§ To do
Tally the lines of the records below that include the word "between", and write down only that tally.

++++ Material for the task ++++

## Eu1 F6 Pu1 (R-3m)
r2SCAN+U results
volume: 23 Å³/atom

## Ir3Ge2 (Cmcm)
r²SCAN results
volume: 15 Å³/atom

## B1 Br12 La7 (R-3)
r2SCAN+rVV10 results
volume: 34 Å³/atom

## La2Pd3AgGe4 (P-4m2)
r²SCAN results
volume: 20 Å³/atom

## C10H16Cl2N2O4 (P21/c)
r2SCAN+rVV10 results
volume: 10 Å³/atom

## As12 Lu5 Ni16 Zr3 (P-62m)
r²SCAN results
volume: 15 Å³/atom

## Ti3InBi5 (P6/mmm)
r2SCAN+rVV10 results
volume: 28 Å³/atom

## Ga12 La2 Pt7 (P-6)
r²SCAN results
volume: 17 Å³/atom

++++
++++ Material for the task ++++

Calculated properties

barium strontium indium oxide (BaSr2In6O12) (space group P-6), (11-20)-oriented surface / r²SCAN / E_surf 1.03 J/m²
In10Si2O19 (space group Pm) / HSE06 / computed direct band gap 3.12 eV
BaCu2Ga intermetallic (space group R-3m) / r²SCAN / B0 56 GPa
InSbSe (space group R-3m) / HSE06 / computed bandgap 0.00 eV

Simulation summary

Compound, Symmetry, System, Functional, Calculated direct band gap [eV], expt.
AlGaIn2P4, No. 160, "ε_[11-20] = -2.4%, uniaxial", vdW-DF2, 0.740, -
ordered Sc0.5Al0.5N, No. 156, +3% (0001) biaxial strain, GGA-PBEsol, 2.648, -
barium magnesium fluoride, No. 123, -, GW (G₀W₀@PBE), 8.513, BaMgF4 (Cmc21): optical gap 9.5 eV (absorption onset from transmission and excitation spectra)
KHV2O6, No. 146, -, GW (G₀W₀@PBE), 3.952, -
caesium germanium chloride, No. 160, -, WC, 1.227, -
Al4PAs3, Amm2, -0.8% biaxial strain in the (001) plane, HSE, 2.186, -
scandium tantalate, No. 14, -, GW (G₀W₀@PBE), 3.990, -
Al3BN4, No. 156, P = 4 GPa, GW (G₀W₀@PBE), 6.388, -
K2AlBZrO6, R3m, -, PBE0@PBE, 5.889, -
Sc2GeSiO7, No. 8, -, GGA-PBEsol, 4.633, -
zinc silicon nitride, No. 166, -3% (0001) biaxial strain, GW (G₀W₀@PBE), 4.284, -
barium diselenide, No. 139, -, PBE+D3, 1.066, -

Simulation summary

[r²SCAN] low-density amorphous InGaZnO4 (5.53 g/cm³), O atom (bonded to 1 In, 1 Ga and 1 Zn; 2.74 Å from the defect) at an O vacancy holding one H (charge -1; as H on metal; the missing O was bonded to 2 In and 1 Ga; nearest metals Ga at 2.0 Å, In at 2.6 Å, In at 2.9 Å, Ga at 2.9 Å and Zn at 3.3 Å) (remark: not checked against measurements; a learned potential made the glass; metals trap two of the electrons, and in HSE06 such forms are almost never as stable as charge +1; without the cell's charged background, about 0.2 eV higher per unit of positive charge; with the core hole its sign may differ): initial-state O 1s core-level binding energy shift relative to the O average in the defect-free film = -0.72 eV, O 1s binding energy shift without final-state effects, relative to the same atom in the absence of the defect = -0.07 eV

++++
++++ Material for the task ++++

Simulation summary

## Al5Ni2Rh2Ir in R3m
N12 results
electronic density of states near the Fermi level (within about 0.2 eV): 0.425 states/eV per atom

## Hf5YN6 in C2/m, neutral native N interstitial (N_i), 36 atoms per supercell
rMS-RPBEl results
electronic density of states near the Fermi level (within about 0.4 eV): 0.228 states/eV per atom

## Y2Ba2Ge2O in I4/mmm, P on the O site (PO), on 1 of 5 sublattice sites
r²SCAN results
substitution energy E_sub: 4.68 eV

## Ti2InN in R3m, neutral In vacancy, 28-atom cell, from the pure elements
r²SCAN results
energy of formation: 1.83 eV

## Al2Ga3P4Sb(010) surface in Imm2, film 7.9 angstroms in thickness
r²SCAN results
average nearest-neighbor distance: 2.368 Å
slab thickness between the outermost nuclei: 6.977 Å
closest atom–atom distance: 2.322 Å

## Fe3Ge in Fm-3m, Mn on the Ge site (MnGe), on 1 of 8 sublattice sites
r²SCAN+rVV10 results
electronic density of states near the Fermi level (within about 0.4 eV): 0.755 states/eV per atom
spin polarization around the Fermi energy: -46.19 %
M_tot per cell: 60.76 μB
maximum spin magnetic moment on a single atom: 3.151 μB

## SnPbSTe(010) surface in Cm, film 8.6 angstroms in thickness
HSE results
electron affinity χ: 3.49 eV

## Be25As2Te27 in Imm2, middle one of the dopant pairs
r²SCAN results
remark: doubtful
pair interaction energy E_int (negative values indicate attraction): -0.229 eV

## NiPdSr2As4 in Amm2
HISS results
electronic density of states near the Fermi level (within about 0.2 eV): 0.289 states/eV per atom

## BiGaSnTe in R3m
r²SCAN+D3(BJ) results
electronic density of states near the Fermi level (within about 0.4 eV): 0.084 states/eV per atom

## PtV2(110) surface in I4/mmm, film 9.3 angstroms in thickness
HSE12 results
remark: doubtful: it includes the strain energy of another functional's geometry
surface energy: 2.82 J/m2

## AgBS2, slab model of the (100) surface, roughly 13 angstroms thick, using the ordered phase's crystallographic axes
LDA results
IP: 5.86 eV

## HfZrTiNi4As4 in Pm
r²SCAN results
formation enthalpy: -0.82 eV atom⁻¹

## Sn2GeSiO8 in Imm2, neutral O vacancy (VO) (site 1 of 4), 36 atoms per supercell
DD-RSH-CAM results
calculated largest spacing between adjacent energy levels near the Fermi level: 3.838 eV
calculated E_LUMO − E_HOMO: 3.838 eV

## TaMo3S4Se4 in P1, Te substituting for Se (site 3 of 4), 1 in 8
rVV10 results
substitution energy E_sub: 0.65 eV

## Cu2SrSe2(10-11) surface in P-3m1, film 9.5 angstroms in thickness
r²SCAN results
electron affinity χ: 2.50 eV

++++

§ The answer
2